The Court held that Hartford was entitled to recover directly from Squire Sanders. The overarching concern of Squire Sanders and amici curiae in support thereof, was that a ruling permitting the insurer to obtain reimbursement directly from independent counsel on a fee dispute in a Cumis situation would have the unintended consequence of limiting counsel’s independence. Squire Sanders and amici curiae argued that if an insurer could recover directly from independent counsel for what the insurer perceives to be unreasonable and/or unnecessary legal expenses, counsel might take steps to avoid such an action, thereby forfeiting the independence that the Cumis rule is intended to foster.
But the Hartford Court made clear that its decision has a very narrow application. An insurer may seek recovery of unreasonable and/or unnecessary legal expenses directly from independent counsel only when the above-quoted four factual circumstances are present.
The rationale used by the Court was simple. Premised on the assumption that the disputed fees were objectively unreasonable and unnecessary (i.e., not incurred for the benefit of the Insureds), it was independent counsel who unjustly benefitted from Hartford’s over-payments, thus, it was independent counsel from whom Hartford had a right to recover. In support of its decision, the Court stressed the terms of the Enforcement Order which required Squire Sanders’ billings to be reasonable, foreclosed Hartford from invoking Civil Code section 2860 to remedy fee disputes, and further limited Hartford’s remedy for same to a subsequent reimbursement action.

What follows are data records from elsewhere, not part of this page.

Relaxed structures from a DFT study of I on Se's site in free-standing monolayer 2H-MoSe2

They can include metastable forms and reference structures, such as a clean host or a free molecule. Learned potentials proposed many of the starting structures, and made any amorphous part.

A slab (IMo36Se71, charge -1), relaxed in HSE06:
108
Lattice="19.6876 0 0 -9.8438 17.05 0 0 0 19" pbc="T T F"
Se 11.486 4.732 7.548
Se 13.129 7.578 7.547
Se 3.267 1.899 7.623
Se 6.556 1.893 7.57
Se 9.84 1.889 7.556
Se 13.118 1.882 7.553
Se 16.395 1.862 7.562
Se 1.651 4.744 7.601
Se 4.916 4.742 7.58
Se 8.199 4.736 7.559
Se 14.778 4.728 7.556
Se -1.617 4.758 7.564
Se -3.273 7.589 7.552
Se 0.009 7.58 7.582
Se 3.28 7.582 7.581
Se 6.559 7.58 7.564
Se 9.843 7.578 7.552
Se -4.919 10.425 7.554
Se -1.638 10.424 7.563
Se 1.639 10.423 7.57
Se 4.916 10.422 7.568
Se 8.199 10.421 7.563
Se 11.483 10.424 7.558
Se -6.564 13.268 7.567
Se -3.285 13.267 7.565
Se -0.004 13.262 7.565
Se 3.276 13.259 7.57
Se 6.555 13.259 7.58
Se 9.835 13.266 7.578
Se -8.213 16.119 7.622
Se -4.933 16.11 7.582
Se -1.648 16.103 7.566
Se 1.636 16.097 7.563
Se 4.921 16.092 7.582
Se 8.194 16.087 7.594
Se 0.021 1.881 7.708
Mo 8.208 2.84 9.209
Mo 11.482 2.838 9.201
Mo 14.752 2.826 9.203
Mo 4.943 2.854 9.232
Mo 17.976 2.876 9.194
Mo -3.275 5.702 9.202
Mo 3.288 5.703 9.244
Mo 6.568 5.69 9.216
Mo 9.848 5.682 9.2
Mo 13.127 5.682 9.194
Mo -4.92 8.528 9.2
Mo -1.642 8.536 9.215
Mo 1.641 8.541 9.229
Mo 4.925 8.533 9.219
Mo 8.205 8.524 9.208
Mo 11.488 8.523 9.199
Mo -6.559 11.364 9.207
Mo -3.281 11.369 9.209
Mo -0.003 11.372 9.217
Mo 3.275 11.369 9.221
Mo 6.557 11.359 9.219
Mo 9.84 11.36 9.214
Mo -4.919 14.208 9.222
Mo -1.642 14.209 9.215
Mo 1.634 14.207 9.217
Mo 4.906 14.198 9.228
Mo 8.187 14.195 9.242
Mo 11.486 14.187 9.228
Mo -3.279 17.046 9.224
Mo -0.003 17.048 9.211
Mo 3.269 17.045 9.215
Mo 1.687 2.931 9.297
Mo 0.023 5.705 9.253
Mo -6.54 17.044 9.262
Mo 6.551 17.019 9.252
Mo 9.776 16.963 9.292
Se 11.491 4.736 10.847
Se 14.768 4.735 10.84
Se 13.128 7.573 10.846
Se 3.339 1.908 10.899
Se 6.583 1.896 10.87
Se 9.848 1.895 10.856
Se 13.116 1.895 10.858
Se 16.38 1.895 10.872
Se 4.943 4.75 10.881
Se 8.214 4.738 10.855
Se -1.656 4.754 10.868
Se 1.66 4.811 10.936
Se -3.287 7.584 10.857
Se -0.005 7.608 10.882
Se 3.29 7.604 10.879
Se 6.571 7.583 10.863
Se 9.851 7.574 10.85
Se -4.922 10.415 10.855
Se -1.646 10.426 10.864
Se 1.635 10.432 10.874
Se 4.919 10.421 10.87
Se 8.204 10.411 10.863
Se 11.488 10.411 10.853
Se -6.555 13.244 10.869
Se 6.544 13.24 10.878
Se 9.843 13.24 10.877
Se -3.279 13.257 10.865
Se -0.006 13.263 10.867
Se 3.266 13.258 10.874
Se 8.142 16.048 10.938
Se -8.19 16.051 10.892
Se -4.9 16.09 10.891
Se -1.636 16.101 10.867
Se 1.631 16.102 10.865
Se 4.891 16.09 10.882
I 0.1 1.842 11.453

Squire Sanders argued that it did not need to make restitution for a benefit incidentally conferred by Hartford – i.e., Hartford’s contractual obligation to pay the defense costs for potentially covered third-party claims in the Tort Action. The Supreme Court disagreed, noting that Hartford’s obligation to pay for independent counsel was not unlimited, as counsel was governed by ethical principles in addition to the terms of the Enforcement Order which limited Hartford’s obligation to the payment of the reasonable cost of defense.
In response to Squire Sanders’ argument that reimbursement actions should be conducted pursuant to Civil Code section 2860, the Court pointed to the dispositive Enforcement Order, drafted by Squire Sanders, which precluded Hartford from use of the rate provisions contained in Civil Code 2860, and which required fees to be reasonable, reserving to Hartford, the right to seek reimbursement of unreasonable legal fees at conclusion of the Tort Action.

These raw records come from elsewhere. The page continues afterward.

Si 0.82 3.518 8.942
Si -0.783 5.667 8.866
Si 7.745 6.68 8.942
Si 6.142 8.828 8.866
Ni 8.229 1.16 9.077
Ni 2.947 4.321 9.077
Ni -2.336 7.483 9.077
Si 0.603 0.2 9.291
Si 7.528 3.361 9.291
Si 2.246 6.522 9.291
Ni 10.721 1.119 10.028
Ni 5.438 4.28 10.028
Ni 0.156 7.441 10.028
Ni 4.236 0.612 10.296
Ni -1.046 3.773 10.296
Ni 5.879 6.934 10.296
Si 2.147 1.531 11.033
Si 9.072 4.692 11.033
Si 3.789 7.854 11.033
Ni 6.71 0.574 11.248
Ni 1.428 3.735 11.248
Ni 8.352 6.896 11.248
Si 8.867 1.354 11.449
Si 3.585 4.515 11.449
Si -1.698 7.677 11.449
Si 5.147 2.392 11.453
Ni 7.319 3.148 11.527
Si -0.135 5.553 11.453
Ni 2.037 6.31 11.528
Si 6.79 8.715 11.453
Ni -3.246 9.471 11.528
Si -0.312 2.211 11.748
Si 6.612 5.372 11.748
Si 1.33 8.534 11.748
Ni 9.749 3.117 12.704
Ni 4.466 6.279 12.704
Ni -0.816 9.44 12.704
Ni 3.29 2.647 12.885
Ni -1.993 5.809 12.884
Ni 4.932 8.971 12.885
Si 6.514 0.261 13.604
Ni 5.787 2.512 13.622
Si 1.232 3.422 13.604
Ni 0.504 5.673 13.622
Si 8.156 6.583 13.604
Ni 7.429 8.835 13.622
Si 0.907 0.268 13.803
Si 7.832 3.432 13.802
Si 2.55 6.592 13.803
Ni -0.541 1.922 13.904
Ni 6.383 5.084 13.905
Ni 1.102 8.245 13.905
Si 9.551 1.087 14.235
Si 4.267 4.248 14.236
Si -1.015 7.409 14.235
Si 4.168 1.019 14.333
Si -1.114 4.181 14.332
Si 5.809 7.343 14.333
H 7.136 1.376 15.91
H 1.857 4.566 15.908
H 8.778 7.701 15.908
N 9.215 1.179 15.956
H 1.93 1.719 15.975
N 3.934 4.337 15.959
H 8.856 4.876 15.979
N -1.351 7.498 15.957
H 3.568 8.039 15.978
N 3.903 0.985 16.065
N -1.377 4.146 16.064
N 5.543 7.309 16.065
H 11.232 0.821 16.467
C 7.984 1.655 16.541
H 5.949 3.963 16.465
C 2.707 4.818 16.548
H 0.665 7.136 16.468
C -2.582 7.972 16.543
H 0.411 3.17 16.617
H 7.325 6.326 16.627
H 2.043 9.483 16.625
C 2.725 1.53 16.71
H 7.949 2.754 16.65
C 9.654 4.689 16.712
H 2.689 5.915 16.682
C 4.369 7.86 16.711
H -2.615 9.071 16.661
C 10.277 1.089 16.943
C 4.997 4.241 16.942
C -0.289 7.406 16.943
C 4.973 0.736 17.02
C -0.304 3.901 17.016
C 6.614 7.064 17.019
H 2.952 2.475 17.223
H 9.879 5.635 17.224
H 4.596 8.811 17.212
H 5.519 1.652 17.288
H 0.238 4.82 17.285
H 7.161 7.981 17.285
H 2.342 0.829 17.475
H 7.838 1.221 17.548
H 10.41 2.038 17.477
H 9.274 3.988 17.478
H 2.551 4.365 17.545
H 5.139 5.191 17.474
H 3.991 7.166 17.485
H -2.731 7.53 17.546
H -0.155 8.355 17.478
H 10.032 0.325 17.705
H 4.747 3.481 17.707
H -0.537 6.643 17.706
H 4.555 0.33 17.957
H -0.716 3.49 17.953
H 6.198 6.66 17.959

A slab (C12H36N6Ni42Si48), relaxed in rev-vdW-DF2 with the first 51 atoms held:
144
Lattice="12.2077 0 0 -3.6401 9.4845 0 0 0 25" pbc="T T F"
Si 10.925 0.632 6
Si 5.643 3.794 6
Si 0.36 6.955 6
Ni 10.224 2.833 6.214
Ni 4.942 5.995 6.214
Ni -0.341 9.156 6.214
Si 5.426 0.475 6.349
Si 0.144 3.637 6.349
Si 7.069 6.798 6.349
Si 1.746 1.488 6.425
Si 8.671 4.65 6.425
Si 3.389 7.811 6.425
Ni 3.874 2.291 6.56
Ni -1.409 5.453 6.56
Ni 5.516 8.614 6.56
Si 8.455 1.331 6.774
Si 3.172 4.492 6.774
Si -2.11 7.654 6.774
Ni 6.365 2.25 7.511
Ni 1.083 5.412 7.511
Ni 8.008 8.573 7.511
Ni -0.119 1.743 7.78
Ni 6.806 4.905 7.78
Ni 1.523 8.066 7.78
Si 9.998 2.662 8.517
Si 4.716 5.824 8.517
Si -0.567 8.985 8.517
Ni 2.372 1.702 8.731
Ni 9.297 4.863 8.731
Ni 4.015 8.025 8.731
Si 6.102 0.357 8.942
Si 4.499 2.505 8.866
Si 0.82 3.518 8.942
Si -0.783 5.667 8.866
Si 7.745 6.68 8.942
Si 6.142 8.828 8.866
Ni 8.229 1.16 9.077
Ni 2.947 4.321 9.077
Ni -2.336 7.483 9.077
Si 0.603 0.2 9.291
Si 7.528 3.361 9.291
Si 2.246 6.522 9.291
Ni 10.721 1.119 10.028
Ni 5.438 4.28 10.028
Ni 0.156 7.441 10.028
Ni 4.236 0.612 10.296
Ni -1.046 3.773 10.296
Ni 5.879 6.934 10.296
Si 2.147 1.531 11.033
Si 9.072 4.692 11.033
Si 3.789 7.854 11.033
Ni 1.441 3.737 11.231
Ni 8.362 6.889 11.194
Ni 6.718 0.599 11.269
Si 8.863 1.409 11.397
Si 5.184 2.402 11.38
Si 3.57 4.577 11.394
Si -1.694 7.672 11.446
Si 6.809 8.707 11.447
Si -0.134 5.548 11.477
Ni -3.24 9.45 11.504
Ni 7.327 3.233 11.615
Ni 2.025 6.35 11.584
Si -0.331 2.212 11.798
Si 6.567 5.421 11.829
Si 1.324 8.551 11.762
Ni 9.74 3.214 12.671
Ni 3.323 2.529 12.801
Ni 4.387 6.327 12.792
Ni 4.924 8.93 12.816
Ni -0.817 9.405 12.761
Ni -2.041 5.856 12.902
Si 1.312 3.51 13.541
Si 8.129 6.779 13.521
Si 6.535 0.165 13.627
Ni 5.782 2.415 13.551
Si 0.877 0.361 13.736
Ni 0.437 5.694 13.698
Ni 7.376 8.95 13.652
Si 4.3 4.273 13.813
Si 9.513 1.234 13.872
Ni 1.19 8.078 13.906
Ni -0.519 2.038 14.032
Si 7.859 3.114 14.039
Ni 6.414 5.128 14.061
Si 4.256 0.894 14.317
Si -1.118 4.211 14.275
Si -1.045 7.513 14.262
Si 2.529 6.192 14.38
Si 5.748 7.429 14.398
N 7.533 4.167 15.557
H 9.197 5.481 15.553
H 8.378 0.263 15.903
N -0.901 3.35 15.877
H 2.027 1.567 15.96
N -1.563 7.642 15.959
N 4.062 1.054 16.056
H 5.935 2.886 16.085
H 3.312 3.933 16.095
H 0.98 4.286 16.128
N 2.724 5.957 16.123
N 5.433 7.761 16.106
H -2.971 9.234 16.131
H 9.48 2.314 16.214
H 8.513 7.639 16.182
C 8.527 4.983 16.263
H -0.026 6.322 16.479
H 1.78 7.765 16.513
C -2.795 8.206 16.483
H 6.036 0.508 16.559
C 6.776 3.398 16.566
C 2.799 1.324 16.703
C 10.425 2.547 16.718
C 0.254 3.701 16.703
H 6.082 5.892 16.746
C 5.169 9.074 16.657
C 3.292 4.798 16.777
H 8.022 5.753 16.855
C -0.887 6.816 16.943
C 5.076 0.736 17.039
H 10.934 1.598 16.957
H 9.112 4.38 16.965
H 9.733 0.044 17.061
H 7.425 2.651 17.061
H 0.727 2.784 17.086
H 4.317 4.954 17.145
C 2.357 7.001 17.051
C 5.901 6.889 17.157
H 2.465 0.454 17.297
H 2.899 2.177 17.401
H 6.388 4.069 17.35
H -1.549 6.032 17.36
H 3.234 7.49 17.506
H 4.452 9.003 17.497
H -0.066 4.3 17.576
H 6.832 7.271 17.626
H -2.75 8.229 17.587
H 5.219 1.585 17.737
H 10.217 3.054 17.681
H 2.669 4.522 17.652
H 1.132 9.352 17.655
H -0.525 7.428 17.794
H 1.738 6.598 17.877
H 5.153 6.806 17.968

A slab (C14H42N7Ni42Si48), relaxed in rev-vdW-DF2 with the first 51 atoms held:
153
Lattice="12.2077 0 0 -3.6401 9.4845 0 0 0 25" pbc="T T F"
Si 10.925 0.632 6
Si 5.643 3.794 6
Si 0.36 6.955 6
Ni 10.224 2.833 6.214
Ni 4.942 5.995 6.214
Ni -0.341 9.156 6.214
Si 5.426 0.475 6.349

The Court declined to shift the burden for unreasonable and/or unnecessary fees incurred for independent counsel to the Insureds. Because Squire Sanders drafted the Enforcement Order requiring defense fees to be reasonable, there was no reason that any direct liability for unreasonable fees should fall on the Insureds.
Lastly, the Court ruled that Hartford’s reimbursement action did not violate California’s prohibition on assignment of legal malpractice claims. Hartford was not standing in the shoes of its Insureds to assert Squire Sanders violated a duty owed them. Rather, Hartford was attempting to recover legal charges it paid pursuant to the Enforcement Order.
In light of the Court’s narrow application of the ruling to cases with factually and procedurally similar circumstances, Hartford should not erode the independence of counsel in Cumis situations.